Find the amount of liquid lost in the third second.

Solution ...

$\frac{\mathrm{d}V}{\mathrm{d} x}=-30t$ (decreasing)

The third second is between $t=2$ and $t=3$.

So we find (value of $V$ when $t=3$) $-$ (value of $V$ when $t=2$ using a definite integral.

Change of volume = $\int_{2}^{3}\frac{\mathrm{d}V}{\mathrm{d} t} dt=\int_{2}^{3}(-30t) dt= \left[-15t^2\right]_2^3=-135-(-60)=-75$

Hence $75$ $cm^3$ of liquid was lost in the third second.

************************************************** ******************

According to me, one should integrate the gradient function back to the curve function and then integrate again as usual to find area.

So,
Equation of Curve = $\int (-30t)\hspace{1mm}\textup{dt}$

$V=-15t^2+c$

Arbitrary constant C may be ignored as t=0 when V=0 for physical variables.

$V=-15t^2$

Therefore,
Change of Volume between $t=2$ and $t=3$

$\int_{2}^{3}(-15t^2)= \left[-5t^3\right]_2^3=(-135)-(-40)=-95$

The volume lost must be 95 $cm^3$, How far do you agree?(Thinking)

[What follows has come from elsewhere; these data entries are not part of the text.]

DFT results

When Ba2LaAsO6 [Fm-3m] is calculated with MS2 (remark: doubtful), the directionally averaged hole effective mass (harmonic mean) is 1.733 m_0.
We ran r2SCAN meta-GGA on half-Heusler yttrium platinum antimonide and found that its directionally averaged hole effective mass (harmonic mean) is 0.093 m_0.
We ran GGA-PBEsol on RbCdIrI₄Cl₂ [C2, No. 5] (remark: doubtful) and found that its directionally averaged hole effective mass (harmonic mean) is 1.605 m_0.
When ordered Mg₀.₇₅Cd₀.₂₅O [Pmm2, No. 25] is calculated with r2SCAN meta-GGA, the directionally averaged hole effective mass (harmonic mean) is 0.997 m_0.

DFT results

formula	space group	system	theory	remark	calculated energy band gap [eV]	expt.
monoclinic Zr2PbGeS6Se2	Cm, No. 8	+0.5% biaxial strain in the (100) plane	HISS	-	1.37	-
C15 NbCr2	-	-1.2% uniaxial strain along [110]	DFT-HSE06	-	0.00	-
LaReSi2	Cmcm	on the lattice of LaMnSi2	HSE12s	-	0.00	-
monoclinic ordered Hf0.25Ti0.25Zr0.5S1.5Se0.5	Cm, No. 8	-	DD-r2SCANH	-	1.21	-
hexagonal MgGeO2	P63mc, No. 186	-	DSH	-	2.98	-
orthorhombic Ga3NP2	Imm2, No. 44	+1.6% biaxial strain in the (001) plane	AM05	-	0.36	-
monoclinic Ba2ReH7	Cm, No. 8	+1.6% biaxial strain in the (001) plane	DFT-HSE06	-	2.48	-
rhombohedral LaScAsTe	R3m, No. 160	-	vdW-DF-C09	-	0.00	-
NiSiS3	C2/m	-	DFT-HSE06	-	2.52	-
Cu3Au-type MnNi3	-	+1.6% biaxial strain in the (001) plane	rSCAN	-	0.00	unstrained MnNi3 (ordered fcc, Pm-3m): band gap 0 eV (metallic, no gap)
triclinic As2OSeS	P1, No. 1	-	DFT (LDA)	-	0.66	-
trigonal ordered Hg0.125Zn0.875S0.75Te0.25	P3m1, No. 156	+3% biaxial strain in the (0001) plane, other dimensions held	GW (G0W0@r2SCAN)	-	1.17	-
monoclinic B3PAsSb	Cm, No. 8	-	DD-RSH-CAM	-	1.28	-
monoclinic Ag2CdGeSe2Te2	C2, No. 5	+1% uniaxial strain along [010], other dimensions held	M06-SX	-	0.83	-
CsKAuBi	Ama2	-	evGW0@PBEsol	-	1.55	-
HfZrSi2O8	I-4	-1.2% biaxial strain in the (001) plane	DFT-HSE06	-	6.18	-
Cs2PbZn2Se4	C2/m	on the lattice of Cs2PbZn2S4	BLYP	-	1.33	-
trigonal BaBeSbH	P3m1, No. 156	on the lattice of SrBeSbH	DFT (LDA)	-	1.33	-
rhombohedral La2CoNiO6	R-3, No. 148	+2.4% shear strain between [11-20] and [1-100]	HISS	doubtful: the k-points may have missed a band edge, or a crossing of bands	2.40	-
orthorhombic La3Bi2Se	Immm, No. 71	on the lattice of La3Bi2Te	r2SCAN+SOC	-	0.00	-
trigonal Se	P3121	+1.5% biaxial strain in the (0001) plane	DFT (LDA)	doubtful: it relaxed to a cell whose proportions differ from the given one's by over 8%	0.34	unstrained Se (P3121): band gap 1.89 eV (300 K)
rhombohedral cesium iodate (CsIO3)	R3m, No. 160	on the lattice of RbIO3	mBJ	-	3.77	unstrained CsIO3 (R3m): band gap 4.2 eV (powder)
Y3PdZn2	P-3m1	-	PBEsol+DMFT	-	0.00	-
monoclinic ordered CsLiCdSe1.5S0.5	C2, No. 5	-	HISS+SOC	-	3.04	-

Are you sure it's dV/dx = -30t and not dV/dt = -30t?
• Sep 13th 2012, 07:27 AM
zikcau25
Re: Anomaly in Maths Textbook (Integration) or from Me?
Thank you for pointing that copying error.
Due to troublesome Manual Latex editing without a straightforward latex software :(

Evidentl it is,

$\frac{\mathrm{d} v}{\mathrm{d} t}=-30t$

Hope if you can edit that mistake please in the first post.